We did eventually admit defeat before reaching the next save point, but even so, the game was a lot of fun, just draining. Kodra and I traded off at every death, so roughly once every sixty seconds to ten minutes or so. We died a lot, maybe I mentioned. What keeps it fun, though, is that the game, while unrelentingly difficult, is entirely fair. The rules don’t change on you, and when new rules are introduced, it’s very clear. When I saw a random huge monster guy wandering through a place that I had to break a bunch of boxes to even access, it wasn’t precisely a surprise when it ignored my heavy attack and just grabbed me and squished me.

I think what makes the series of From Software’s games (Souls games, Bloodborne) really compelling is that it changes the philosophy on you. In a lot of games, especially narrative games, the story is the reward– get through this segment to get another bit of story, and keep on going to get more story. You beat a boss because you want to see what happens next, and as a result the game has a vested interest in keeping you on a forward trajectory, seeing more story so you don’t get bored. Victory is the default, and the narrative of the game is predicated on you winning and continuing on. It can safely be assumed that you’re going to win a given encounter.
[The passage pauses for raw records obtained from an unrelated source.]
Simulation summary

Formula	Case	Theory	Remark	W_sep, cleavage plane in MoSi2 behind its interfacial layer [J m⁻²]
the coincidence interface of tetragonal MoSi2(110) with Ru(0001)	matched at 7:19 surface cells, rotated by 4.2°, Ru strained by 1.6% and 1.3%	DFT-r2SCAN	not checked against measurements; an idealized interface	3.73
Simulation summary

[r2SCAN (on a learned potential's structures, which DFT didn't relax again where its forces were small, with any size correction from that potential's own relaxations)] Na3 Sb1 Te3 in P213, ion: Na, by: vacancy, directions: 1: V_Na hopping barrier E_mig for the easiest percolating pathway = 0.36 eV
Calculated properties

RPBE//r²SCAN+rVV10 gives the etch step (*O)3Si(OH) + HF(g) → (*O)3SiF + H2O(g) (HF replacing OH) on SiO2 (amorphous) with 2.1 × 10¹⁴ OSiMe3/cm² and 2.1 × 10¹⁴ OH/cm² (Si site, reactant r(Si-O) = 1.60, 1.61, 1.62, 1.65 Å, rupture of the 1.62 Å bond, A_cell = 1.45 nm²) (remark: r2SCAN+rVV10 missed its lab check on barriers; one patch of a glass that a learned potential made; one site of one small amorphous model) a barrier height ΔE‡ above the adsorbed pre-reaction complex of 1.23 eV, an E_TS (relative to separated reactants) of 1.06 eV and an activation energy of the reverse reaction starting from the adsorbed products of 1.46 eV.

Not so in Bloodborne. Story is incidental; it’s something you piece together, if at all. The reward is power, and the game makes you want power immediately by making sure you know how much it sucks not to have any. It’s a trope that you die more or less immediately in Souls games, to one of the first enemies you fight, but as above– the game is very fair. You CAN beat that first enemy, if you’re exceptionally skilled, and in general the game rewards you very well for doing so. You want to beat bosses because you shouldn’t be able to; success in the game is an act of defiance, one that the game respects.

It’s that respect that really seals the deal. If you find a cheap, easy way to bypass a nasty fight or exploit some terrain to beat a boss, the game won’t punish you for it. You owe the game nothing, and in return, it owes you nothing. If you swing at an enemy and miss, there’s no aim correction; you forgot to lock on (or didn’t lock onto the right enemy) and the consequences are on you. Play better next time. You found a ledge that the boss can’t reach and can shoot at it, and have enough ammo to take it down without reprisal? Good on you, you beat the boss, you were cleverer than it was. Grind an area until you’re stupidly overpowered before moving on? That’s your choice, do what you need to in order to win.

I really appreciate that in Bloodborne, especially given that there are generally multiple ways to approach each encounter. It took Kodra and I a solid hour to realize that we were playing the game like Bel, methodically fighting and defeating every single enemy in an area before moving on. It was taxing on our resources and took up a lot of time for little return. We quickly discovered abject cowardice and used it to flee further than we’d gotten with overt aggression.

The amount of game space we played in over the course of the day was about half of a Warframe level, or less. Maybe half of one of the smaller starting levels. However, that tiny amount of space was incredibly rich and nuanced, with lots of approaches and lots of things to see and learn. I never felt like we were punished unduly for experimenting, and resources were plentiful enough that we could use them regularly without feeling like they were being wasted. Sure, we died a lot, but we made a lot of progress as far as developing our actual skill at the game.

By the end, we’d graduated from getting murdered by a guy with a rake to dying to some kind of massive tree beast. Progression!